(AIM OF THE TASK) Pull each line with the string "share" from the entries.

(RECORDS)
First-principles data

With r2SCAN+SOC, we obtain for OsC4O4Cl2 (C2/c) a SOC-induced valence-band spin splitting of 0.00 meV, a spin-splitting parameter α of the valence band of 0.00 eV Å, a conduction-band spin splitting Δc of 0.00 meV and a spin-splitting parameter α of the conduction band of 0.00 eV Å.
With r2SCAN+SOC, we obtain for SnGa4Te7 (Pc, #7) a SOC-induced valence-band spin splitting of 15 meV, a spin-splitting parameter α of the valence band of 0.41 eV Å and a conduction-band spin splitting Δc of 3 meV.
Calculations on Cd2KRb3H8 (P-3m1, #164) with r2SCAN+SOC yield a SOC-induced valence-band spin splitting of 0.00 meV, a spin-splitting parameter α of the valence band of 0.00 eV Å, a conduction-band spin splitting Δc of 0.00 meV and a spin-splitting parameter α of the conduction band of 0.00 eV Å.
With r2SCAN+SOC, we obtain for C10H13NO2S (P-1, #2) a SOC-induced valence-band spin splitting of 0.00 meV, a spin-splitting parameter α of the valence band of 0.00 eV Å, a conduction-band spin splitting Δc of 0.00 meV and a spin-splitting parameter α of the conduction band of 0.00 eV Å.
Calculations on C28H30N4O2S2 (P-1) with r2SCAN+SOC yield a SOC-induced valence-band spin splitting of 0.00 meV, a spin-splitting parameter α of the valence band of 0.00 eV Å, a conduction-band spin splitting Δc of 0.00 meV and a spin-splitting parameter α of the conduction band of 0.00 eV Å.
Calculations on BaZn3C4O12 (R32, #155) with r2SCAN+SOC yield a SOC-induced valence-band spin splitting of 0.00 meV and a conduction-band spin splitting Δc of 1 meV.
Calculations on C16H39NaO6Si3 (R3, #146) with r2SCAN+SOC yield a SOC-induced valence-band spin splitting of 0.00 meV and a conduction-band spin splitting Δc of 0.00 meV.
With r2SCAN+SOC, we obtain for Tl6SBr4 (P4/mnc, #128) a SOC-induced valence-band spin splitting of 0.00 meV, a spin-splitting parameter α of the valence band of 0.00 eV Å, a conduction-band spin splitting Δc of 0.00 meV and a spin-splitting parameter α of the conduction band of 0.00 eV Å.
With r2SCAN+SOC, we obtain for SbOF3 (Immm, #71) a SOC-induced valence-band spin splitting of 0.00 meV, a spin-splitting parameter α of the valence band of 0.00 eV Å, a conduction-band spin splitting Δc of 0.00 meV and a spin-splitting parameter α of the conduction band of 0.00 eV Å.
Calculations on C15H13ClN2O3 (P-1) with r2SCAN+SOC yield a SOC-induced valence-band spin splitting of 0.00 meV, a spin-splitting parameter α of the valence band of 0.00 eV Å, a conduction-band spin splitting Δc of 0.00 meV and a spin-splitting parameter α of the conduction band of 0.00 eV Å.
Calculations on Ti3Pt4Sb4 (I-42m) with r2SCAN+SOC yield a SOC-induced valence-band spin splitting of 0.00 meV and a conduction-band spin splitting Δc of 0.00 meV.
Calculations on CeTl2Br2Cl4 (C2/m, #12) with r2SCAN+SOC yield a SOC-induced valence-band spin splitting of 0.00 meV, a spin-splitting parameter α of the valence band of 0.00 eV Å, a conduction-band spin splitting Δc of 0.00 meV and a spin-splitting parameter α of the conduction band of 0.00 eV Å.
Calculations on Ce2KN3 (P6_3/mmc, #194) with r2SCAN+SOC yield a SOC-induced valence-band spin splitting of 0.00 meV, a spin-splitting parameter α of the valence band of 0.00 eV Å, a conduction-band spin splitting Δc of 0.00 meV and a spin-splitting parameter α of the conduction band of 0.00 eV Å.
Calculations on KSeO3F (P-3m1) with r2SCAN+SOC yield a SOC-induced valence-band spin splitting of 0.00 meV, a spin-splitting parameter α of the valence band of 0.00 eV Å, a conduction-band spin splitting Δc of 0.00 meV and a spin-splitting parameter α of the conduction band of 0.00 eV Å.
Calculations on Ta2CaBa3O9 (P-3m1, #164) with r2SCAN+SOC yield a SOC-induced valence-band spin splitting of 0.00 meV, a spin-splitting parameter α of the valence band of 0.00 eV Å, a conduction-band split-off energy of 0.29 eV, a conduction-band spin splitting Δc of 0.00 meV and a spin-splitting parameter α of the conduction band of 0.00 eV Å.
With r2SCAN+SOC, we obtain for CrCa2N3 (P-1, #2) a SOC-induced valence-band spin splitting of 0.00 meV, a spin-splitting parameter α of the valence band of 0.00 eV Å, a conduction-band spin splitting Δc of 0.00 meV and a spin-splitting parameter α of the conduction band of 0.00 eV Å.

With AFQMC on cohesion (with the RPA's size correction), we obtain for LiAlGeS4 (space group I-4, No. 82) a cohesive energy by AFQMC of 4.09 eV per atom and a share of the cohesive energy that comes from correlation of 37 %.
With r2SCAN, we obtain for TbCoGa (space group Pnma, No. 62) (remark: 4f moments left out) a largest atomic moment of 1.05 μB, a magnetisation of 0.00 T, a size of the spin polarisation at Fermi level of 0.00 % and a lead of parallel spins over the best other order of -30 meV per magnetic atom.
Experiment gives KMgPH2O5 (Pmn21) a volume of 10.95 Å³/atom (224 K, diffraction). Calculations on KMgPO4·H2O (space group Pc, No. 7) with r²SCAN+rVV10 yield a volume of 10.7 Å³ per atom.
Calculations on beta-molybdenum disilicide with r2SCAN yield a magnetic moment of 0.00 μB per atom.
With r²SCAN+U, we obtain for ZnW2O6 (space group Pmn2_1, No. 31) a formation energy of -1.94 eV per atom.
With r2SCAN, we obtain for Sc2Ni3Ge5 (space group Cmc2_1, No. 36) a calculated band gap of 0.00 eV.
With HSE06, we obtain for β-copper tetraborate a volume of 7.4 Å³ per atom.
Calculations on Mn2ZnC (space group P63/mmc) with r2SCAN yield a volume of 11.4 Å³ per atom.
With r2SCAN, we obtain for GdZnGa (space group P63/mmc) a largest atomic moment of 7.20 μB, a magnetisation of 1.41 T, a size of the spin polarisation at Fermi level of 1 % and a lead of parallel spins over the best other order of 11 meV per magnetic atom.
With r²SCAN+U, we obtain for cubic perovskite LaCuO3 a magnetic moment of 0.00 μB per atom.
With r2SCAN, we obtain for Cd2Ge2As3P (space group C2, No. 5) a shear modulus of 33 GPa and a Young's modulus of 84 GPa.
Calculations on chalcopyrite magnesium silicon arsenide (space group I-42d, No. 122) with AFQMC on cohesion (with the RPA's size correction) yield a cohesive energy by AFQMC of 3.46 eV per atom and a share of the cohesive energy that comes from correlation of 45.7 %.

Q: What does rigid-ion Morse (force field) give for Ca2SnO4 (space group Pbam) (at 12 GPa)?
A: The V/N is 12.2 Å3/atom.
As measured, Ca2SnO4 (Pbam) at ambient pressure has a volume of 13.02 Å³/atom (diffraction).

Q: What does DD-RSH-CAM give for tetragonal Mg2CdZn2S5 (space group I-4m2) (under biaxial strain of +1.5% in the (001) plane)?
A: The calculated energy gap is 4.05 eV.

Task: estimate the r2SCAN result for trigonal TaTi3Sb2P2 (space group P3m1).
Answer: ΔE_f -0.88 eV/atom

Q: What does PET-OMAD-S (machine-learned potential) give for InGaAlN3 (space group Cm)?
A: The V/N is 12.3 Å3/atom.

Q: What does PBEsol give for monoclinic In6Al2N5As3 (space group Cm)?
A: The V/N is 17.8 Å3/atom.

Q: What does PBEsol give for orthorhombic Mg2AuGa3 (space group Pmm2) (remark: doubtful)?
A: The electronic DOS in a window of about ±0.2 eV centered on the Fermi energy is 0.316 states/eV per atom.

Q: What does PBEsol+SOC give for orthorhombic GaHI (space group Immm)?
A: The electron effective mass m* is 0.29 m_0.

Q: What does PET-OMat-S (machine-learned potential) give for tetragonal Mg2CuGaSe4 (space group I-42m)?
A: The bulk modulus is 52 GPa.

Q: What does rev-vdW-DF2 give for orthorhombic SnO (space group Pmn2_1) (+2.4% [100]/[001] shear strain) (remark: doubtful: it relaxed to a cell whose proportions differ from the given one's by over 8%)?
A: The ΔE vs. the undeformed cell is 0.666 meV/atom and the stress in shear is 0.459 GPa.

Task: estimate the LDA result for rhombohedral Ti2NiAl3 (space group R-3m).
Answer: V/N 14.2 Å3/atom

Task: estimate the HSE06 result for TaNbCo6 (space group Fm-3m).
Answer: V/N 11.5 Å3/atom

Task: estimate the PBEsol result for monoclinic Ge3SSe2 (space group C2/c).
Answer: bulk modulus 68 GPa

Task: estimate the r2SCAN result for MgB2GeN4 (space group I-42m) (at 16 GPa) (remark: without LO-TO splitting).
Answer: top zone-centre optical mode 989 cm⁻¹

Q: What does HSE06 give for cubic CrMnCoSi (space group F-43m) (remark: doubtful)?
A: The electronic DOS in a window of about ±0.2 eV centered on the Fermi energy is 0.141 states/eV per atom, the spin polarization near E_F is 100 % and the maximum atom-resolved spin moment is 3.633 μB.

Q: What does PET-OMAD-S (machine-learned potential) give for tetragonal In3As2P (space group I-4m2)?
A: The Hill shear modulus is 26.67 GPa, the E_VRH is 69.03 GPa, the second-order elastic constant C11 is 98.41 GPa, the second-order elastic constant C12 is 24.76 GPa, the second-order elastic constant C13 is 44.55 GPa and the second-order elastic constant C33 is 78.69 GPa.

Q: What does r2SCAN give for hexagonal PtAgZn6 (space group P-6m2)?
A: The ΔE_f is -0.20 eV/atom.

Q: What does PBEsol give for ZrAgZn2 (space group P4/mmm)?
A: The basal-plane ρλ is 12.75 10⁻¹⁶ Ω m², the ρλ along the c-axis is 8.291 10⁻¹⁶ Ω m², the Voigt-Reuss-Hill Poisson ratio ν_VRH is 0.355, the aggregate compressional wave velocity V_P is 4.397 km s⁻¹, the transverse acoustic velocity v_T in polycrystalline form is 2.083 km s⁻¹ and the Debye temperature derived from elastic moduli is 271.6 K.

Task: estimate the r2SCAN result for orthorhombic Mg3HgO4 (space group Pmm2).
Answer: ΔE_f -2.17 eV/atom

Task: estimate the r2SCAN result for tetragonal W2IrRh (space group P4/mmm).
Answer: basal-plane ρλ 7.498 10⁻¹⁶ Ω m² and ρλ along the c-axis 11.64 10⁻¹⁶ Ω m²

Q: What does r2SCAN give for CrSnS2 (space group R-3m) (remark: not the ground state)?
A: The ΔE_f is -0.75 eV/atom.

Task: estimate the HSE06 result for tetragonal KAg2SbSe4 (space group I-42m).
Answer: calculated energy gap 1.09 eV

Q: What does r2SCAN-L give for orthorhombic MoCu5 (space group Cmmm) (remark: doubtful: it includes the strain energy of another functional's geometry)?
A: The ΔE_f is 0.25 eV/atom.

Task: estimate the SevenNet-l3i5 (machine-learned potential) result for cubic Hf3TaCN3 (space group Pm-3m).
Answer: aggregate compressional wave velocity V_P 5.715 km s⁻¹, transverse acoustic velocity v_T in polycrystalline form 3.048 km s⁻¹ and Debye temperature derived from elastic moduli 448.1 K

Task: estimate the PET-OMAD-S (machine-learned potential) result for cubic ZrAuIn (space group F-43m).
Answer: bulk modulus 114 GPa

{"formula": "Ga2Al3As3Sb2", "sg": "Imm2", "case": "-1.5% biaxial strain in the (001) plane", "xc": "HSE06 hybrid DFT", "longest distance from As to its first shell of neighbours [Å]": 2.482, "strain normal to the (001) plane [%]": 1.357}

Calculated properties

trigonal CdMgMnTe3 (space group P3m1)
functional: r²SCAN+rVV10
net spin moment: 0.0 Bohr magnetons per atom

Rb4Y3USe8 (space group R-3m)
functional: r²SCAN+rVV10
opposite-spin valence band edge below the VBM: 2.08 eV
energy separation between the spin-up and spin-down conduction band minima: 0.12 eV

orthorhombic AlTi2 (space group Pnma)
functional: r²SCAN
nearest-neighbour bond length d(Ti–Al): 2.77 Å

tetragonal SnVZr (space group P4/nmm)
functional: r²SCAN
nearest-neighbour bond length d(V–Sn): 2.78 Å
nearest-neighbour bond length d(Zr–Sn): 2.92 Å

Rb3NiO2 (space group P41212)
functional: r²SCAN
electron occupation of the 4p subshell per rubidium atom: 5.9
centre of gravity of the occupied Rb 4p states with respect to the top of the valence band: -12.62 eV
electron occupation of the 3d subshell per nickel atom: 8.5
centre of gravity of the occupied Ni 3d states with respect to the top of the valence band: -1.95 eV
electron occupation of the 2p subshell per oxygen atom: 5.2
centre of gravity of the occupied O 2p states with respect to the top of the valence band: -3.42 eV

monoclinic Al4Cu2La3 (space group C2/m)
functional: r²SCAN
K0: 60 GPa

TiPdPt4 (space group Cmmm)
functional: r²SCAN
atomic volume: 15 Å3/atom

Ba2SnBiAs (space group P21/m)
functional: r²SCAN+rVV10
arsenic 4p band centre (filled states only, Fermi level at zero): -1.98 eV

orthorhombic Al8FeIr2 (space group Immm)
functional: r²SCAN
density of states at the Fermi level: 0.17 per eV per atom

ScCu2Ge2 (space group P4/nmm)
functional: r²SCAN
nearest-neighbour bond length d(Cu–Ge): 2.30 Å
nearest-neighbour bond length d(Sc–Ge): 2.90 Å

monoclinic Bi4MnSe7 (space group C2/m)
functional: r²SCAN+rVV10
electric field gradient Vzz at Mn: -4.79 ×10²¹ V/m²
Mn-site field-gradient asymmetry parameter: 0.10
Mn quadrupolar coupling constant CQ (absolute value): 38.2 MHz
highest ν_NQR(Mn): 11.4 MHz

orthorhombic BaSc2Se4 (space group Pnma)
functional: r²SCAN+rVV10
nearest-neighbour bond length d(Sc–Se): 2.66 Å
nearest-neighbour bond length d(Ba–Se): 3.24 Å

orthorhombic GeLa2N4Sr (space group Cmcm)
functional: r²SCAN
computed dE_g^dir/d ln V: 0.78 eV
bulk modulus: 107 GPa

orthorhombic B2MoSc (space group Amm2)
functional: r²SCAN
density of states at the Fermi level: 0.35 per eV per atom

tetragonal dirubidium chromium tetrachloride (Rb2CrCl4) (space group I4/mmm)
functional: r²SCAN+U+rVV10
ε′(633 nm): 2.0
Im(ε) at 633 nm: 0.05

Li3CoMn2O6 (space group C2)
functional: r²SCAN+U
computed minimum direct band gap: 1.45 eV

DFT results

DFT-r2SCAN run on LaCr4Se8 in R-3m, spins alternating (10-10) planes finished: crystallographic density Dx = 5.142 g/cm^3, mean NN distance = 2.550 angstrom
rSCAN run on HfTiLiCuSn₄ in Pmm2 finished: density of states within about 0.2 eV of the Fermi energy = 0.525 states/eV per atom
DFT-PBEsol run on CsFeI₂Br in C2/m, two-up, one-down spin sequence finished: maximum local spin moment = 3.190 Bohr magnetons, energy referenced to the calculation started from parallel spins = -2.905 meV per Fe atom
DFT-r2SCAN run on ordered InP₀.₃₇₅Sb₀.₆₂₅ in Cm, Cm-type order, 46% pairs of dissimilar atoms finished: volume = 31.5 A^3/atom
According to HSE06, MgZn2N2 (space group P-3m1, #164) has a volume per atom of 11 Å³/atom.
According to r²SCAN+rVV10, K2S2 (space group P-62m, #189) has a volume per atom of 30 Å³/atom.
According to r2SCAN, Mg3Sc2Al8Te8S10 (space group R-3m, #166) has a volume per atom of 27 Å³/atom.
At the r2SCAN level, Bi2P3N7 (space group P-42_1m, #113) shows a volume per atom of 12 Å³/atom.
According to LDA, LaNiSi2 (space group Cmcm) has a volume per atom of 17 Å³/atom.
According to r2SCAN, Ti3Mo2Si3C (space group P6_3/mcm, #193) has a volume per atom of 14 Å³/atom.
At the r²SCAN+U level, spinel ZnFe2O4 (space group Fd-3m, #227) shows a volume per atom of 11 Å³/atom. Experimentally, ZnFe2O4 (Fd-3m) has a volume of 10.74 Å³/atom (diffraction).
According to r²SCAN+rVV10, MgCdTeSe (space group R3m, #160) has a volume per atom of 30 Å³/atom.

(EXERCISE OUTPUT)
With AFQMC on cohesion (with the RPA's size correction), we obtain for LiAlGeS4 (space group I-4, No. 82) a cohesive energy by AFQMC of 4.09 eV per atom and a share of the cohesive energy that comes from correlation of 37 %.
Calculations on chalcopyrite magnesium silicon arsenide (space group I-42d, No. 122) with AFQMC on cohesion (with the RPA's size correction) yield a cohesive energy by AFQMC of 3.46 eV per atom and a share of the cohesive energy that comes from correlation of 45.7 %.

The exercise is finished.